It’s a demanding old world isn’t it? There was a time when you could go away for a break, return home with a slightly sunburnt neck and a modest anecdote about ordering that thing in the harbour-side bistro that you mistakenly thought was one thing but ended up being the other thing and folk were quite happy to listen to your run-of-the-mill recollections.

These days, thanks to those overwhelmingly smug ‘1000 Places You Must Visit Before You Die’ publications, nobody is interested in your hum-drum holiday haverings unless you’ve spent a week of remote, spiritual enlightenment with the Huli Wigmen of Papua New Guinea or performed tribal face paintings with the Kuna Indians of Panama before watching the sun go down on a cliff edge while sipping some purifying elixir from the hollowed out skull of a bison. Sod that. Give me a static caravan at Seton Sands any day.

In the world of golf, meanwhile, the global travellers descend on Abu Dhabi this week for a money-spinning showdown that will see Jordan Spieth, the world No 1, square up to Rory McIlroy, the world No 3, for the first time this season. It promises to be another year of the young guns but there’s one youthful slinger teeing up who has been firing blanks for far too long. At just 22, Matteo Manassero, the hugely talented Italian, has four European Tour titles to his name. A couple of years ago, those in the golfy scene were justifiably predicting that he would be part of this exciting vanguard on the global stage. In this unpredictable game, of course, predictions tend to be a fool’s errand. From the fringes of the top 20 on the world rankings not so long ago, Manassero is now languishing at No 666. The number of the beast? Well, wee Matteo’s golf has certainly been bedevilled over the last few torrid months. Those of us who were fortunate to watch him win the Amateur Championship at Formby as a 16-year-old in 2009 had a sizeable inkling that we were glimpsing something very special and he didn’t disappoint as he went on to become the youngest winner on the European Tour at 17 when landed the Castello Masters in 2010. In 2013 he became the youngest ever BMW PGA Championship winner but since then he’s been on the kind of hair-raising plummet you’d get if you followed that aforementioned 1000 thingymebobs book and went base jumping into the ruddy Cave of Swallows in Mexico. He’s missed 14 cuts on the trot going back to last summer’s Irish Open and he finds himself at something of a cross roads. In this crash, bang, wallop era, where stretched championship courses have tees and greens in different postcodes, Manassero’s search for length and more power has had an adverse impact. With an average dunt off the tee of around 273 yards, Manassero is not one of the game’s biggest hitters – McIlroy averaged 304 yards on the PGA Tour last year – but the technical tweaks and tinkerings that he has performed on his swing to find that extra something is providing more pain than gain.

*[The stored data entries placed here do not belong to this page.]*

Within vdW-DF, K$_2$VNbO$_6$ (No. 225) (remark: doubtful) is found to have a m$_e$* of 0.39 m0.

Ta3Nb3CN2 (P3m1) (-1.5% biaxial strain in the (0001) plane) was studied in MACE-MPA-0 (machine-learned potential), where its total energy per atom referenced to zero strain equals 8.284 meV/atom and its average of the two in-plane principal stresses (tension taken as positive) equals -6.663 GPa.

WMo3SeTe7 (Pm) was studied in optB88-vdW, where its atomic volume equals 27 Å³ per atom.

Within DFT-PBEsol, Nb is found to have a near-Fermi-level density of states (DOS, window half-width ≈ 0.2 eV) of 1.479 states/eV per atom and a mean carrier speed at the Fermi energy of 5.731 10⁵ m/s.

Within DFT-PBE, TaTiO$_4$ (No. 65) (+1.5% biaxial strain in the (100) plane, other dimensions held) is found to have an average nearest-neighbor distance of 2.028 Å, a shortest bond length from Ta to its first coordination sphere of 2.018 Å and a longest Ta–X distance (X = first-shell neighbor) of 2.044 Å.

Within DFT-PBEsol, W$_2$NiCuAl$_4$ (No. 123) (+1.6% biaxial strain in the (001) plane, other dimensions held) is found to have a near-Fermi-level density of states (DOS, window half-width ≈ 0.2 eV) of 0.796 states/eV per atom, a total energy per atom referenced to zero strain of 7.999 meV/atom and an average of the two in-plane principal stresses (tension taken as positive) of 5.740 GPa.

Within rev-vdW-DF2, Zn$_2$Si$_2$S$_3$Te$_3$ (No. 12) is found to have an atomic volume of 22 Å³ per atom.

NbMoCN (No. 156) (+1% uniaxial strain along [1-100]) was studied in DFT-PBEsol, where its unit cell dimension a equals 2.924 Å, its cell length c equals 5.738 Å, its mass density equals 8.456 g/cm^3, its average nearest-neighbor distance equals 2.191 Å, its shortest bond length from Nb to its first coordination sphere equals 2.216 Å and its longest Nb–X distance (X = first-shell neighbor) equals 2.249 Å.

Within DFT-PBE, Pt$_3$Cd$_3$Zn$_2$ (No. 25) (remark: doubtful: it includes the strain energy of another functional's geometry) is found to have a formation energy of -0.2 eV/atom.

Within MACE-MPA-0+D3(BJ) (machine-learned potential), Ba$_3$ZrHf$_2$O$_9$ (No. 65) is found to have an atomic volume of 15 Å³ per atom.

WS$_3$ (No. 191) (at 3 GPa) was studied in DFT-PBEsol, where its ΔV/V$_0$ equals -3.617 %.

orthorhombic BeSiN2 (Pna21) was studied in HSE03, where its calculated minimum direct band gap equals 6.392 eV.

delafossite ScCuO2 (R-3m) (+2.25% shear strain between [11-20] and [1-100]) was studied in PBE+U, where its total energy per atom referenced to zero strain equals 1.444 meV/atom and its tangential stress equals 1.575 GPa.

Within DFT-r2SCAN, Au3In (Fm-3m) is found to have a lowest q = 0 optical phonon frequency ν$_{opt}$ (minus sign if imaginary) of 75.73 1/cm.

PtNi$_3$Ge$_4$ (No. 11) was studied in MACE-MPA-0 (machine-learned potential) (remark: without LO-TO splitting), where its highest phonon wavenumber at q = 0 (without LO–TO splitting) equals 263 1/cm.

BaZnVO4 (No. 107) was studied in DFT (LDA), where its atomic volume equals 13 Å³ per atom.

WGePbO6 (P2) (on the lattice of ZrGePbO6) was studied in DFT-PBEsol (remark: doubtful), where its m$_e$* equals 1.70 m0.

WC-type NbN was studied in AM05 (remark: without LO-TO splitting), where its highest phonon wavenumber at q = 0 (without LO–TO splitting) equals 544 1/cm.

Within DFT-PBEsol, ZrTi3O8 (C222) (+2.4% biaxial strain in the (100) plane, other dimensions held) is found to have a calculated bandgap energy of 2.2 eV.

Within PBE+U, NaNiTaO$_4$ (No. 95) is found to have a calculated band gap on the k-point mesh, which may exceed the true gap (0 if below 0.1 eV) of 4.07 eV.

Mo3ReS8 (P-6m2) was studied in PBEsol+D3(BJ)-ATM, where its formation energy equals -0.9 eV/atom.

Sr$_2$HfZrS$_2$O$_4$ (No. 87) was studied in AM05, where its atomic volume equals 17 Å³ per atom.

Within GFN1-xTB (tight binding), Ga$_3$Al$_3$NP$_5$ (No. 8) (+3% uniaxial strain along [010]) is found to have a total energy per atom referenced to zero strain of 5.500 meV/atom and a stress along the uniaxial loading direction (positive for tension) of 2.840 GPa.

AuLaH$_4$ (No. 65) (at 4.5 GPa) was studied in DFT (LDA), where its near-Fermi-level density of states (DOS, window half-width ≈ 0.2 eV) equals 0.105 states/eV per atom.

Like his fellow 22-year-old Spieth, Manassero should be fearless on the greens but the focus on length has led to his putting stats declining. His average of 30.8 putts per round last season saw him down in 203rd on that particular league table. In 2013, the year of his biggest triumph at Wentworth, he was 21st with 29.1 putts per round. In this game of small margins, the knock-on effects can be huge.

Given his tender years, and his abundant talents, Manassero has plenty of time on his side and a Ryder Cup in his home country of Italy in 2022 will fuel those desires to get back into the upper echelons again. In this unforgiving, fickle game of rapidly rising stars, though, it doesn’t take long to become a forgotten man.

AND ANOTHER THING

In a global game of increasing strength at all levels, Connor Syme’s terrific win in the Australian Amateur Championship deserves considerable praise. There’s no rush for him to turn pro, of course, but events on the main European Tour continued to be eye opening. Haydn Porteous won the Joburg Open, just a week after Brandon Stone won the BMW SA Open. Both South African youngsters were playing against – and losing to – some of Scotland’s leading amateurs not so long ago while Sunday’s Joburg runner-up, Zander Lombard, was beaten by Blairgowrie’s Bradley Neil in the final of the Amateur Championship in 2014. Since turning pro in June last year, Neil has made just one cut in 12 European Tour and Challenge Tour events and, like many Scots before him, has toiled with the transition. The boys from the Rainbow Nation, meanwhile, are finding the pots of gold.